This is how I feel about moving from our Xterra to our Honda pilot. The 4.0 V6 was just such a torque monster that it moved along so effortlessly where you have to wind the 3.5 out in the Pilot for it to move (at least it sounds great!). Funny thing is that the Pilot really doesn't weigh but a couple hundred pounds more and aero can't be much different. Our Xterra got 19.5 mpg running around town without trying and 16 while towing our tent trailer. our Pilot is lucky to break 18 running around town and gets 12-14 towing the tent trailer. Lots of torque, keeps the RPMs and fuel consumption down!
By the way, that's also why diesels are perfect for trucks, but Toyota doesn't seem to have a U.S.-viable option in that regard.
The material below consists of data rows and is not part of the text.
Relaxed surfaces of VMo3 (Fm-3m)

Miller indices refer to the conventional cell with roughly a = 6.2 Å. A slab's termination, or an adsorbate's site, needn't be the most stable one. Unless it was free, the lattice is the bulk crystal's, which may come from another functional.

A (110) slab (21 Mo and 7 V atoms), relaxed in PBEsol:
28
Lattice="4.3641 0 0 0 6.1718 0 0 0 27.6723" pbc="T T F"
Mo 2.182 1.538 7.345
Mo 2.182 4.634 7.345
V 0 0 7.403
Mo 0 3.086 7.38
Mo 2.182 0 9.477
Mo 0 1.541 9.465
V 2.182 3.086 9.452
Mo 0 4.63 9.465
Mo 2.182 1.545 11.65
Mo 2.182 4.627 11.65
V 0 0 11.657
Mo 0 3.086 11.654
Mo 2.182 0 13.836
Mo 0 1.541 13.836
V 2.182 3.086 13.836
Mo 0 4.63 13.836
V 0 0 16.015
Mo 2.182 1.545 16.022
Mo 0 3.086 16.019
Mo 2.182 4.627 16.022
Mo 2.182 0 18.196
Mo 0 1.541 18.207
V 2.182 3.086 18.22
Mo 0 4.63 18.207
V 0 0 20.269
Mo 2.182 1.538 20.327
Mo 0 3.086 20.292
Mo 2.182 4.634 20.327

A (211) slab (27 Mo and 9 V atoms), relaxed in PBEsol:
36
Lattice="4.3641 0 0 0 10.6898 0 0 0 24.6585" pbc="T T F"
Mo 0 4.488 7.448
Mo 0 1.857 7.451
V 0 7.166 7.496
Mo 0 9.838 7.462
Mo 2.182 0.916 8.519
V 2.182 3.583 8.546
Mo 2.182 6.231 8.533
Mo 2.182 8.914 8.549
Mo 0 2.647 9.797
Mo 0 5.315 9.809
Mo 0 7.982 9.803
V 0 10.656 9.774
Mo 2.182 1.762 11.059
Mo 2.182 4.439 11.064
V 2.182 7.111 11.072
Mo 2.182 9.788 11.06
Mo 0 0.888 12.32
V 0 3.563 12.329
Mo 0 6.238 12.339
Mo 0 8.908 12.329
V 2.182 0.016 13.586
Mo 2.182 2.688 13.595
Mo 2.182 5.364 13.599
Mo 2.182 8.029 13.599
Mo 0 1.811 14.849
Mo 0 4.48 14.862
V 0 7.16 14.884
Mo 0 9.834 14.855
Mo 2.182 0.896 16.126
V 2.182 3.543 16.113
Mo 2.182 6.211 16.139
Mo 2.182 8.902 16.11
Mo 0 2.639 17.211
Mo 0 5.269 17.207
Mo 0 7.978 17.196
V 0 10.65 17.163

A (310) slab (33 Mo and 11 V atoms), relaxed in PBEsol:
44
Lattice="6.1718 0 0 0 9.7584 0 0 0 24.3384" pbc="T T F"
Mo 1.543 4.818 7.48
Mo 4.629 4.818 7.48
V 0 9.625 7.496
Mo 3.086 9.65 7.492
Mo 0 2.982 8.258
V 3.086 3.025 8.268
Mo 1.524 7.833 8.25
Mo 4.647 7.833 8.25
Mo 1.538 0.975 9.215
Mo 4.634 0.975 9.215
V 0 5.834 9.226
Mo 3.086 5.868 9.244
Mo 1.543 3.893 10.236
Mo 4.629 3.893 10.236
Mo 0 8.769 10.25
V 3.086 8.785 10.245
V 0 1.939 11.189
Mo 3.086 1.945 11.189
Mo 1.544 6.826 11.192
Mo 4.628 6.826 11.192
Mo 1.546 0 12.169
Mo 4.626 0 12.169
Mo 0 4.879 12.169
V 3.086 4.879 12.169
Mo 1.544 2.933 13.147
Mo 4.628 2.933 13.147
V 0 7.82 13.15
Mo 3.086 7.814 13.149
Mo 0 0.99 14.089
V 3.086 0.973 14.094
Mo 1.543 5.865 14.103
Mo 4.629 5.865 14.103
V 0 3.924 15.112
Mo 3.086 3.89 15.095
Mo 1.538 8.784 15.123
Mo 4.634 8.784 15.123
Mo 1.524 1.926 16.088
Mo 4.647 1.926 16.088
V 3.086 6.733 16.07
Mo 0 6.777 16.08
V 0 0.133 16.842
Mo 3.086 0.109 16.846
Mo 1.543 4.94 16.858
Mo 4.629 4.94 16.858

A (531) slab (60 Mo and 20 V atoms), relaxed in PBEsol:
80
Lattice="7.5589 0 0 2.5196 14.9063 0 0 0 25.0122" pbc="T T F"
Mo 2.574 9.923 7.496
Mo 4.984 10.7 7.734
Mo 3.756 3.246 7.802
V 6.219 4.087 8.041
V 7.566 11.574 8.01
Mo 1.248 4.95 8.196
Mo 2.493 12.353 8.154
Mo 3.733 5.737 8.415
Mo 5.008 13.194 8.423
Mo 6.253 6.561 8.635
Mo 7.515 14.026 8.626
V 8.764 7.371 8.882
V 10.054 14.889 8.941
Mo 2.486 0.862 9.09
Mo 3.762 8.303 9.075
Mo 5.028 1.674 9.368
Mo 6.294 9.133 9.357
Mo 7.567 2.538 9.601
Mo 8.825 9.998 9.621
V 2.538 3.404 9.88
V 3.809 10.87 9.915
Mo 5.067 4.266 10.187
Mo 6.317 11.715 10.178
Mo 7.578 5.101 10.438
Mo 8.829 12.57 10.456
Mo 2.531 5.969 10.69
Mo 3.785 13.437 10.689
V 5.056 6.814 10.936
V 6.305 14.277 10.922
Mo 6.309 0.219 11.187
Mo 7.571 7.665 11.18
Mo 1.272 1.078 11.449
Mo 2.532 8.521 11.454
Mo 3.786 1.905 11.715
Mo 5.047 9.362 11.714
V 6.308 2.749 11.978
V 7.561 10.208 11.985
Mo 1.267 3.611 12.245
Mo 2.525 11.066 12.243
Mo 3.778 4.466 12.505
Mo 5.041 11.931 12.507
Mo 6.294 5.331 12.769
Mo 7.552 12.786 12.767
V 1.258 6.189 13.027
V 2.51 13.647 13.035
Mo 3.772 7.035 13.298
Mo 5.032 14.492 13.297
Mo 5.027 0.412 13.563
Mo 6.287 7.876 13.558
Mo 7.549 1.271 13.825
Mo 8.807 8.732 13.832
V 2.514 2.12 14.09
V 3.762 9.583 14.076
Mo 5.034 2.96 14.323
Mo 6.288 10.427 14.322
Mo 7.548 3.827 14.556
Mo 8.799 11.296 14.575
Mo 2.502 4.682 14.834
Mo 3.752 12.131 14.825
V 5.01 5.527 15.097
V 6.28 12.993 15.133
Mo 7.553 6.399 15.391
Mo 8.811 13.859 15.411
Mo 3.79 14.723 15.644
Mo 2.525 7.264 15.655
Mo 3.813 0.628 15.922
Mo 5.057 8.094 15.937
V 6.323 1.507 16.071
V 7.614 9.025 16.13
Mo 1.303 2.371 16.387
Mo 2.566 9.836 16.377
Mo 3.811 3.203 16.589
Mo 5.086 10.66 16.598
Mo 7.571 11.447 16.816
Mo 6.326 4.044 16.858
V 1.253 4.823 17.002
V 2.6 12.31 16.972
Mo 5.063 13.151 17.21
Mo 3.835 5.697 17.278
Mo 6.245 6.474 17.516

A (311) slab (42 Mo and 14 V atoms), relaxed in PBEsol:
56
Lattice="4.3641 0 0 0 14.4741 0 0 0 27.606" pbc="T T F"
Mo 0 1.301 7.494
Mo 0 13.275 7.901
Mo 2.182 6.219 8.032
V 2.182 3.397 8.351
V 0 10.572 8.393
Mo 2.182 0.697 8.68
Mo 0 7.887 8.733
Mo 2.182 12.526 9.129
Mo 0 5.33 9.171
Mo 0 2.649 9.579
Mo 2.182 9.867 9.57
V 2.182 7.247 10.121
V 0 14.434 10.082
Mo 2.182 4.592 10.534
Mo 0 11.809 10.528
Mo 2.182 1.971 11.027
Mo 0 9.203 11.009
Mo 0 6.577 11.491
Mo 2.182 13.809 11.471
V 2.182 11.188 11.923
V 0 3.946 11.967
Mo 0 1.321 12.411
Mo 2.182 8.561 12.416
Mo 2.182 5.92 12.887
Mo 0 13.154 12.876
Mo 0 10.523 13.335
Mo 2.182 3.295 13.353
V 2.182 0.658 13.803
V 0 7.895 13.803
Mo 0 5.267 14.271
Mo 2.182 12.495 14.253
Mo 0 2.635 14.73
Mo 2.182 9.87 14.719
Mo 2.182 7.229 15.19
Mo 0 14.469 15.195
V 0 11.844 15.639
V 2.182 4.602 15.683
Mo 2.182 1.981 16.135
Mo 0 9.213 16.115
Mo 0 6.587 16.597
Mo 2.182 13.819 16.579
Mo 0 3.981 17.078
Mo 2.182 11.198 17.072
V 0 1.356 17.524
V 2.182 8.542 17.485
Mo 2.182 5.923 18.037
Mo 0 13.141 18.028
Mo 0 10.46 18.435
Mo 2.182 3.264 18.477
Mo 2.182 0.619 18.926
Mo 0 7.902 18.873
V 0 5.218 19.213
V 2.182 12.393 19.255
Mo 2.182 9.571 19.574
Mo 0 2.515 19.705
Mo 0 0.014 20.112

A (531) slab (30 Mo and 10 V atoms), relaxed in PBEsol with the first 16 atoms held:
40
Lattice="7.5589 0 0 -1.2598 7.4531 0 0 0 24.7514" pbc="T T F"
Mo 1.26 6.601 10.42
Mo 1.26 1.491 10.68
V 0 3.833 10.941
Mo 6.299 6.175 11.202
Mo 6.299 1.065 11.463
Mo 5.039 3.407 11.724
V 3.779 5.75 11.984
Mo 3.779 0.639 12.245
Mo 2.52 2.981 12.506
Mo 1.26 5.324 12.767
V 1.26 0.213 13.028
Mo 0 2.555 13.289
Mo 6.299 4.898 13.549
Mo 5.039 7.24 13.81
V 5.039 2.129 14.071
Mo 3.779 4.472 14.332
Mo 4.931 0.892 7.497
Mo 3.748 3.131 7.742
V 2.464 5.524 7.988
Mo 2.538 0.39 8.131
Mo 1.28 2.724 8.405
Mo 0.043 5.074 8.619
V -1.212 7.414 8.903
Mo 6.308 2.323 9.088
Mo 5.078 4.678 9.363
Mo 3.794 7.031 9.622
V 3.768 1.94 9.914
Mo 2.517 4.273 10.173
Mo 2.516 6.801 14.567
Mo 2.527 1.685 14.834
V 1.248 4.043 15.123
Mo -0.014 6.385 15.406
Mo -0.023 1.288 15.629
Mo 6.291 3.654 15.917
V 4.975 5.997 16.081
Mo 4.995 0.898 16.37
Mo 3.749 3.235 16.581
Mo 2.566 5.564 16.813
V 2.57 0.492 16.965
Mo 1.284 2.868 17.198

A (210) slab (48 Mo and 16 V atoms), relaxed in PBEsol:
64
Lattice="6.1718 0 0 0 13.8005 0 0 0 25.6204" pbc="T T F"
V 0 13.627 7.523
Mo 3.086 13.64 7.511
Mo 1.528 11.744 8.046
Mo 4.643 11.744 8.046
Mo 1.548 4.749 8.136
Mo 4.624 4.749 8.136
Mo 0 2.837 8.661
V 3.086 2.876 8.677
V 0 9.664 8.788
Mo 3.086 9.675 8.763
Mo 1.537 0.695 9.343
Mo 4.634 0.695 9.343
Mo 1.525 7.621 9.327
Mo 4.646 7.621 9.327
V 0 5.527 10.009
Mo 3.086 5.559 10.031
Mo 0 12.399 10.116
V 3.086 12.404 10.096
Mo 1.544 3.45 10.743
Mo 4.628 3.45 10.743
Mo 1.543 10.329 10.761
Mo 4.629 10.329 10.761
V 0 1.378 11.439
Mo 3.086 1.377 11.428
Mo 0 8.262 11.424
V 3.086 8.274 11.417
Mo 1.543 6.218 12.112
Mo 4.629 6.218 12.112
Mo 1.548 13.108 12.136
Mo 4.624 13.108 12.136
Mo 0 4.151 12.788
V 3.086 4.158 12.783
V 0 11.022 12.837
Mo 3.086 11.03 12.832
Mo 1.538 2.073 13.484
Mo 4.634 2.073 13.484
Mo 1.543 8.962 13.508
Mo 4.629 8.962 13.508
Mo 0 0.003 14.192
V 3.086 0.002 14.181
V 0 6.906 14.204
Mo 3.086 6.919 14.196
Mo 1.543 4.851 14.86
Mo 4.629 4.851 14.86
Mo 1.542 11.731 14.877
Mo 4.63 11.731 14.877
V 0 2.776 15.524
Mo 3.086 2.781 15.505
Mo 0 9.622 15.589
V 3.086 9.653 15.612
Mo 1.549 0.686 16.277
Mo 4.623 0.686 16.277
Mo 1.56 7.56 16.293
Mo 4.611 7.56 16.293
V 3.086 5.517 16.832
Mo 0 5.505 16.858
V 0 12.304 16.943
Mo 3.086 12.344 16.959
Mo 1.538 10.432 17.484
Mo 4.634 10.432 17.484
Mo 1.557 3.436 17.575
Mo 4.614 3.436 17.575
Mo 0 1.541 18.109
V 3.086 1.553 18.098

It wasn't that steep right there, but you can see there's some significant wobble and suspension articulation as I'm driving onto that ledge. Having said that, the tourist Jeeps were going faster than I was with about 10 people sitting unprotected in the back, so also consider the likely fact that I am an off-roading wuss.
-JS
One of these days I need to cruise up to Moab.
I owned a CJ-5 for a few years back in '74 and soon learned that having 4WD just means you get stuck further off the pavement. There's no substitute for local knowledge on roads like these.
I'd venture to guess Toyota made switch to the 3.5 from the 4.0 help lower fleet emissions levels, though I'm not sure where to find any data to support a cleaner burning engine theory.
Direct injection isn't worth anything like 50 horsepower. Those big paper gains are primarily a result of the direct injected version going in explicitly sporty or semi premium products where they raise the red line (and use 89 octane besides) for marketing's sake. They can and do pull the same trick with MPFI.
100 bucks of higher specced materials to bump red line to 6500 and put 310 hp on the brochure wouldn't be worth a damn when the problem is gutlessness under 4000 and a transmission programmed to keep you there.
Now, do all of these size engines make those gains, going to DI? No, and I probably should have said it was more like 30-35 hp, but...only 278 hp and 265 lb/ft, at a high 4600 rpm? While they got more torque than in other 3.5L Toyota engines, they didn't lower the torque peak rpm, which I agree is what they needed to do.